According to Salameh the FATF statement, issued by its 199 member States, is a reassuring factor for Lebanon’s international banking and financial dealings, and for Lebanese banks’ customers, particularly the Lebanese diaspora, as it facilitates their incoming and outgoing transfers to and from Lebanon.

 “This positive development results from the adoption of the required laws by the Lebanese Parliament and government in October 2015, and from the circulars issued by the Central Bank. As such, Lebanon shall stay integrated in the financial globalization, which positively impacts the economic situation,” the statement said.

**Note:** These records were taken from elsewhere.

Computed values

* Cu2 Mg1 S1 Se3 Si1 (space group Cm): r2SCAN+rVV10 formation energy from the elements -0.7 eV per atom
* C1 Hf6 N1 (space group P-31c): DFT (r2SCAN) surface energy γ of the lowest-energy face in its most stable termination 2.00 J m⁻², work function of the most stable termination of the lowest-energy surface 3.97 eV
* Au1 Gd1 In1 (space group P-62m): DFT (r2SCAN) cell volume per atom 23 Å³/atom; vs lab value: volume = 22.71 Å³/atom (diffraction)
* Bi1 Na1 Te2 (space group R-3m): DFT (r2SCAN) formation energy from the elements -0.7 eV per atom
* Fe4 Mn1 Si2 V1 (01-18) (space group R-3m): DFT (r2SCAN) E_vac − E_F 4.7 eV
* thortveitite-type In2Ge2O7 (space group C2/m): hybrid DFT (HSE06) formation energy from the elements -1.7 eV per atom
* Cu4 Ge4 Ho3 (space group Immm): DFT (r2SCAN) D_calc 9.14 g/cc, signed distance to the hull of all other phases (positive above) -30 meV/atom, density of states at the Fermi level 0.19 per eV per atom
* ZrAl3-type Pd3Tl (space group I4/mmm): DFT (r2SCAN) formation energy from the elements -0.2 eV per atom
* Al1 Fe3 Zr2 (space group P63/mmc): r2SCAN+rVV10 net spin moment 0.0 μB per atom
* Y2FeGe4 (space group P21): DFT (r2SCAN) cell volume per atom 19 Å³/atom
* C1 Mo3 Zn2 (space group P4132): DFT (r2SCAN) theoretical band gap 0.0 eV
* Rh3 Sn2 Tb1 (space group P-3m1): DFT (r2SCAN) cell volume per atom 18 Å³/atom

DFT results

1. monoclinic HfO2 (P21/c): DFT-PBE energy relative to the C2/m structure -42.65 meV/atom
2. B20 CoGe (P213): DFT-PBEsol energy relative to the C2/m structure -7.18 meV/atom
3. HfZrO4 (P21/c): DFT-PBE energy relative to the C2/m structure -40.31 meV/atom
4. anatase TiO2 (I41/amd): LDA+U energy relative to the C2/m structure -23.87 meV/atom
5. InTe (indium monotelluride) (P6₃/mmc): PBEsol+D3(BJ) energy relative to the C2/m structure 40.29 meV/atom
6. AuIn₃ (P6₃/mmc): RPBE+D3 (remark: doubtful: it includes the strain energy of another functional's geometry) energy relative to the C2/m structure 47.67 meV/atom
7. α-gallium oxide (R-3c): DFT (LDA) energy relative to the C2/m structure -47.73 meV/atom
8. Bi (Im-3m): DFT-PBE (remark: doubtful: it includes the strain energy of another functional's geometry) energy relative to the C2/m structure 97.56 meV/atom
9. gray selenium: rev-vdW-DF2 energy relative to the C2/m structure -126.3 meV/atom
10. y-yttrium disilicate: DFT-PBE (remark: doubtful: it includes the strain energy of another functional's geometry) energy relative to the C2/m structure 10.92 meV/atom
11. LiCuO₂ (R-3m): DFT-PBEsol (remark: not the ground state; doubtful) energy relative to the C2/m structure 77.48 meV/atom
12. hexagonal gadolinium oxide: rigid-ion Morse (force field) energy relative to the C2/m structure 66.16 meV/atom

 It added that the Special Investigation Commission, as well as its secretary and his assistants, attend the FATF meetings and have good relations with the Egmont Group, and thus contribute to promote Lebanon’s willingness to respect and implement the highest standards that guarantee transparency within the financial sector. The statement said that FATF, which has adopted recommendations on combating money laundering, terrorist financing and the proliferation of weapons of mass destruction, has placed 22 jurisdictions under surveillance in October 2015. 

“However, following the plenary of February 2016, only 15 jurisdictions remain under surveillance, of which some [are] G-20 member-states. Accordingly, the FATF has lifted its surveillance off seven jurisdictions, including Lebanon,” it added.

FATF announcement is expected to relief the market and the banking sector in particular after it came under tremendous pressure from the United States government which has tightened its noose on the finances of Hezbollah, viewed by Washington as a terrorist organization. U.S. action has caused wide debate among politicians and financial experts who all agreed that Lebanon has no choice but to abide by the new measure although the banks have been prudent in freezing the account of any person or group blacklisted by the Americans and Europeans. However, some lawmakers and political parties have insisted that the salaries of Hezbollah MPs and ministers should not be frozen or rejected by the Lebanese banks.

A high-ranking parliamentary delegation is expected to visit Washington soon in a bid to discuss the ramification of the U.S. move on Lebanon and its economy. Sources said that the MPs will try to find out if the U.S. measure also applies on the salaries of Hezbollah MPs and ministers. The President of Association of Banks in Lebanon Joseph Torbey assured during a news conference Thursday that banks are keen to comply with all international resolutions pertaining to the fight against money laundering and terrorism financing. He also repeated that there is no threat to Lebanon’s banking secrecy, noting that banking secrecy will only be lifted on illicit deposits and accounts of suspected people involved in money laundering and terrorism financing.